Only the lines from the top of the data through the one with "Calculations on Sb_Te" are to be written out, each exactly as it stands.
___ Available data ___
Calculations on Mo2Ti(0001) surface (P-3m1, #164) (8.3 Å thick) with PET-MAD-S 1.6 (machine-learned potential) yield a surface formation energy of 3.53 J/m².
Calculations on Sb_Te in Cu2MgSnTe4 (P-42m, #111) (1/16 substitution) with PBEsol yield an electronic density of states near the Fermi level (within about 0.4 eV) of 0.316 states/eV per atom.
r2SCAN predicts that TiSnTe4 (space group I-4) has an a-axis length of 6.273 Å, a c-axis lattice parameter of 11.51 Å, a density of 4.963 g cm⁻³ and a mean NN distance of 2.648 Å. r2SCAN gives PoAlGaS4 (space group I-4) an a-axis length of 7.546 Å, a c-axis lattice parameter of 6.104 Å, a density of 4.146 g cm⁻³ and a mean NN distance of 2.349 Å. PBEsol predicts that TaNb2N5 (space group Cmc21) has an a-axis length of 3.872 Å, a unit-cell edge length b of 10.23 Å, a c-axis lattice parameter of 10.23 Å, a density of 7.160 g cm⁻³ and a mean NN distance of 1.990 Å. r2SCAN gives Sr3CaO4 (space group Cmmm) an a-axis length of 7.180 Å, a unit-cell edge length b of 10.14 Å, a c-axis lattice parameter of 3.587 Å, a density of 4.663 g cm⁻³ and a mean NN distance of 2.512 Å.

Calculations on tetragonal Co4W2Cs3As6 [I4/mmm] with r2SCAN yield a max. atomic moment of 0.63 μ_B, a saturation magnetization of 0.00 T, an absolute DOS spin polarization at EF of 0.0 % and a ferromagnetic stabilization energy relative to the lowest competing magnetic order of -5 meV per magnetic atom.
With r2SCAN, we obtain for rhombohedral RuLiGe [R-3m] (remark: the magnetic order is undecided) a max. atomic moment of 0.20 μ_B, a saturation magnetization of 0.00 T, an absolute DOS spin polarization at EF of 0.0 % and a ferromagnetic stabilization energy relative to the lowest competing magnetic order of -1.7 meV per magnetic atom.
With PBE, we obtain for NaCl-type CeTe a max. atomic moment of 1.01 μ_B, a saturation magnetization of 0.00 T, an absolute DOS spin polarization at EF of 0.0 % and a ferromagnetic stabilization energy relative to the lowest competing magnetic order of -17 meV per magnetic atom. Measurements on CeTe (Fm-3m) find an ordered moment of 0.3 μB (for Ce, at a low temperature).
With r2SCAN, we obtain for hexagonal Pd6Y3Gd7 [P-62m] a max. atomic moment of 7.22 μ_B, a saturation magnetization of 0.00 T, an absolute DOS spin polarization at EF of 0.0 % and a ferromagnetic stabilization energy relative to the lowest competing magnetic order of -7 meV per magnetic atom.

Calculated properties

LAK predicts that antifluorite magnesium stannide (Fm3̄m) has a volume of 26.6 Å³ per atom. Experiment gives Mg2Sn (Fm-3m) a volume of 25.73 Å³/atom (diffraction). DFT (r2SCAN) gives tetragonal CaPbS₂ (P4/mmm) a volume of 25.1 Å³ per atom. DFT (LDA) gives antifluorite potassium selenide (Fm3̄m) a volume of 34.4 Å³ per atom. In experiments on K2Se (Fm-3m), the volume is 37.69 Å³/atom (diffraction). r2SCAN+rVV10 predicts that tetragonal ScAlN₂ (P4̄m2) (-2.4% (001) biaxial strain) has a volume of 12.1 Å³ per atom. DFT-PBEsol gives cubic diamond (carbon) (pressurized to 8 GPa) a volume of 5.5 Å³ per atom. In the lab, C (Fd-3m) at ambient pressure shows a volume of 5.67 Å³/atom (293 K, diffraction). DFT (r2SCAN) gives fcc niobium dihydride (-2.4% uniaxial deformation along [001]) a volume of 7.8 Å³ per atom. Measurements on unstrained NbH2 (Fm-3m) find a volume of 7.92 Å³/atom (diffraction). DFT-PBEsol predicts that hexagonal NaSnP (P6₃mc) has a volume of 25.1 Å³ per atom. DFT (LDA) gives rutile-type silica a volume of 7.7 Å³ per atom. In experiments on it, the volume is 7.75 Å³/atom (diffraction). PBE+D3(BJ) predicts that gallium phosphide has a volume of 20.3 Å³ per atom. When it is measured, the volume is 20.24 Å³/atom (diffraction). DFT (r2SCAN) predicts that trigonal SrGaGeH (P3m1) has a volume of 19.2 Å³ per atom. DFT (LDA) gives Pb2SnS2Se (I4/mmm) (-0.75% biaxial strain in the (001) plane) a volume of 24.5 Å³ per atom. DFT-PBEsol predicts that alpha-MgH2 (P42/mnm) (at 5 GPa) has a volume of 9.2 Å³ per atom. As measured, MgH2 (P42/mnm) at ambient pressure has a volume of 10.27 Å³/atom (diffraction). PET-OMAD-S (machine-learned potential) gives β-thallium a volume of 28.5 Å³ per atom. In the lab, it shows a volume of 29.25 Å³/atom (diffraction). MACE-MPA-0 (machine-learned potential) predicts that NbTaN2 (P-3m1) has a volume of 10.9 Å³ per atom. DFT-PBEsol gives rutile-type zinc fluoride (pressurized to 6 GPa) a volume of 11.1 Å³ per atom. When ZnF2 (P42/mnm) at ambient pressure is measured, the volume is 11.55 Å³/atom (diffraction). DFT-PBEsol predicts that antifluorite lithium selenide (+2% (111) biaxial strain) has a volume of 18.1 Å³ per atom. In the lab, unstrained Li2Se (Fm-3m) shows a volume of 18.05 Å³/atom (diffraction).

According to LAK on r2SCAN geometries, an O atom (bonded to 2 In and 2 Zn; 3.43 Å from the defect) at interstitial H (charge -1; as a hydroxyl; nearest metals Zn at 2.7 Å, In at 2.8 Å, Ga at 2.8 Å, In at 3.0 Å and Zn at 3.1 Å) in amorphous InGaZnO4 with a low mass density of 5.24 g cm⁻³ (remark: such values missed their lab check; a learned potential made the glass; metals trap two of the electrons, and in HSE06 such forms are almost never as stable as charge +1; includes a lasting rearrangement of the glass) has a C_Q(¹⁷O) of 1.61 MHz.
___
Output below
Calculations on Mo2Ti(0001) surface (P-3m1, #164) (8.3 Å thick) with PET-MAD-S 1.6 (machine-learned potential) yield a surface formation energy of 3.53 J/m².
Calculations on Sb_Te in Cu2MgSnTe4 (P-42m, #111) (1/16 substitution) with PBEsol yield an electronic density of states near the Fermi level (within about 0.4 eV) of 0.316 states/eV per atom.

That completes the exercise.